On Writing and Music
I have a writing quirk that I didn’t realize was a quirk until I started discussing playlists with other authors. They all have playlists that give the mood of their manuscript or specific scenes (fight scenes, love scenes etc.), but I don’t. Instead, I find music for each character. I actually go out and search for CDs that each character would listen to, or in the case of my angel-like Elythia, that they would sing - and no, they don’t sound in any way angelic! If any of you know the group Tool, you’ll know what I mean.
And when I’ve been unsure, I’ve even gone into a music store and described a ‘friend’ I was buying music for. After one such session, I came out with a couple of Angels & Airwaves CDs that turned into Erling’s voice for me. Although Erling is a secondary character in Dragon Fire, he is one of the main characters in the prequel that I am currently working on.
My other quirk is that I don’t listen to music while I write. So what do I do with all those
CDs I buy for my characters? I usually listen to them in the car when I am driving from one place to an other (I live in the country, and do a lot of driving). I really enjoy this time with my characters in the car. It helps me figure out who they are and what they are feeling in the scene I am writing.

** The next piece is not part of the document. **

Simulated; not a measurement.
{"formula": "ThGeTe", "space_group": "I4/mmm", "property": "orbital make-up of the electronic states", "method": {"name": "r²SCAN+rVV10, with Löwdin's projections of the states", "program": "our DFT code", "known_error": "In our tests on 61 crystals, our DFT code and VASP agreed within 0.05 eV on a centre and 1 point on a share nine times in ten, but another choice of orbitals often changes a share by 10 to 60% of itself, and typically moves a centre by 0.1 eV, or by 0.3 for an early metal's d and 0.7 for a metal's p."}, "notes": ["Our DFT code projects the states on free atoms' orbitals, made orthogonal by Löwdin's method, and our own script averages over energy, so counts and shares are approximate.", "A shell's centre is the mean energy of the middle 80% of its filled states, over all its element's atoms, and its marks are the means around their 10% and 90% points. Its count includes its share of the bonds, so a formally empty shell has one too.", "Energies are from the Fermi level, and states are counted down to −12 eV, or −17 for Th 6d, Ge 4s, Ge 4p, Te 5s and Te 5p. A shell may have gaps between its marks, so its centre is a mean and needn't be a level. Weight in a distant band can pull a mark far out, and the centre too.", "Densities of states are of both spins, and are converged to about 5%, except beside narrow peaks and in dips. Those at the Fermi level are averaged over about 0.1 eV, so beside a steep edge they take in its tail.", "The rest of the states lies in shells that aren't named, such as most elements' outer s, or in no orbital, as between the atoms. Most metals' empty p shells aren't projected on, so their neighbours' counts and shares take in part of that weight.", "The d shell of Th is wide enough to take in part of the neighbours' states, so its weight in the filled states and at the Fermi level can be too high.", "The f shell of Th is empty in the free atom, so its count is mixed in from other states, and its weight in the filled states and at the Fermi level depends much on the projection.", "These states are calculated without spin–orbit coupling, which would split Te 5p, Th 5f and Th 6d.", "The remaining notes are on the crystal's structure and ground state.", "A real form can lie above another if it is made at high pressure or temperature. DFT can also misrank two forms, as r²SCAN puts rutile above anatase, and hcp Co above bcc."], "caution": "The crystal's structure or ground state is in some doubt; see the notes after the results.", "values": {"filled_shells": {"Th 6d": {"electrons_per_atom": 2.7, "centre_eV": null, "lower_mark_eV": null, "upper_mark_eV": -1.2}, "Th 5f": {"electrons_per_atom": 0.6, "centre_eV": -1.87, "lower_mark_eV": -5.2, "upper_mark_eV": -0.5}, "Ge 4s": {"electrons_per_atom": 1.4, "centre_eV": -8.01, "lower_mark_eV": -9.7, "upper_mark_eV": -4.6}, "Ge 4p": {"electrons_per_atom": 2.6, "centre_eV": -2.16, "lower_mark_eV": -5.9, "upper_mark_eV": -0.8}, "Te 5s": {"electrons_per_atom": 1.6, "centre_eV": -11.45, "lower_mark_eV": -12.0, "upper_mark_eV": -10.0}, "Te 5p": {"electrons_per_atom": 4.3, "centre_eV": -3.17, "lower_mark_eV": -4.8, "upper_mark_eV": -1.5}}, "states_at_the_fermi_level_per_eV_per_atom": 0.2, "mean_states_per_eV_per_atom_in_ranges_from_the_fermi_level": {"−1.5 to 0 eV": 0.56, "−0.3 to 0 eV": 0.14, "0 to 0.3 eV": 0.25, "0 to 1.5 eV": 0.42}, "shares_at_the_fermi_level_percent": {"Ge 4p": 37, "Th 5f": 20, "Th 6d": 19, "Te 5p": 15, "Ge 4s": 4, "the rest": 4}, "states_at_the_fermi_level_per_eV_per_atom_of_its_element": {"Th 6d": 0.11, "Th 5f": 0.12, "Ge 4s": 0.023, "Ge 4p": 0.22, "Te 5s": 0.002, "Te 5p": 0.091}}, "structure": {"cell": {"a": 4.217, "c": 18.27}, "sites": [["Th", "4e", 0, 0, 0.1227], ["Ge", "4c", 0, 0.5, 0], ["Te", "4e", 0, 0, 0.3111]], "relaxed_in": "r²SCAN+rVV10", "starting_structure": "a calculated one from the Materials Project"}, "ground_state": {"method": "r²SCAN+rVV10", "program": "our DFT code", "energy_above_hull_meV_per_atom": 9, "magnetic_order": "none"}, "notes_on_the_results": {"notes": ["Part of Th 6d lies far down, among the s bands, which pull its lower mark down to −9.2 eV, and can pull its centre too, which comes out at −3.29 eV, so neither is given as a value.", "Within 1.5 eV of the Fermi level the density of states, per eV and atom and averaged over about 0.1 eV, is highest (1.37) at −1.35 eV. It stays above half of that from −1.58 to −1.07 eV, which reaches beyond those 1.5 eV. Within 1.5 eV of the Fermi level it is lowest (0.11) at −0.10 eV.", "The remaining notes are on the crystal's structure and ground state.", "The crystal lies 9 meV per atom above another structure of this formula, one from our own calculations in space group Imm2."]}, "run_times": {"this_property": ["Our DFT code, r²SCAN+rVV10 single point with density of states (6 atoms, 9×9×9 k-mesh, 16×16×16 k-mesh for the density of states): 17 s on 16 vCPUs (AMD EPYC)."]}}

As a side, but truly amazing story, when I went back to Tromso in Northern Norway where both Dragon Fire and its prequel are set, I went to the restaurant where I imagined Erling and June going to for their first date (an event that happens in the prequel). The CD that greeted me when I walked in was by Angels & Airwaves. In addition, the green Ninja motorcycle I had imagined for one of their friends was parked across the street. It was as if my world had come alive. Needless to say, I sat down, ordered June’s vegetarian burger and wrote the rest of the scene on a complete writer’s high.
The only character I never found any music for was Rakan, the main character of Dragon Fire. It took me several months of searching to realize that as a shapeshifting dragon who had grown up in an isolated part of Western Tibet, Rakan didn’t listen to music.
How do you use music when you write? Or is there something else that helps you get closer to your characters/the voice of your manuscript? I’d love to hear from you!
Born in the US, Dina has lived on 4 continents, worked as a graphic artist for television and as a consultant in the fashion industry. Somewhere between New York and Paris she picked up an MBA and a black belt – and still thinks the two are connected. Dina is currently the Regional Advisor for SCBWI Belgium, where she lives with her husband, two children, three horses and a cat.
Dina loves to create intricate worlds filled with conflict and passion. She builds her own myths while exploring issues of belonging, racism and the search for truth... after all, how can you find true love if you don’t know who you are and what you believe in? Dina’s key to developing characters is to figure out what they would be willing to die for. And then pushing them to that limit.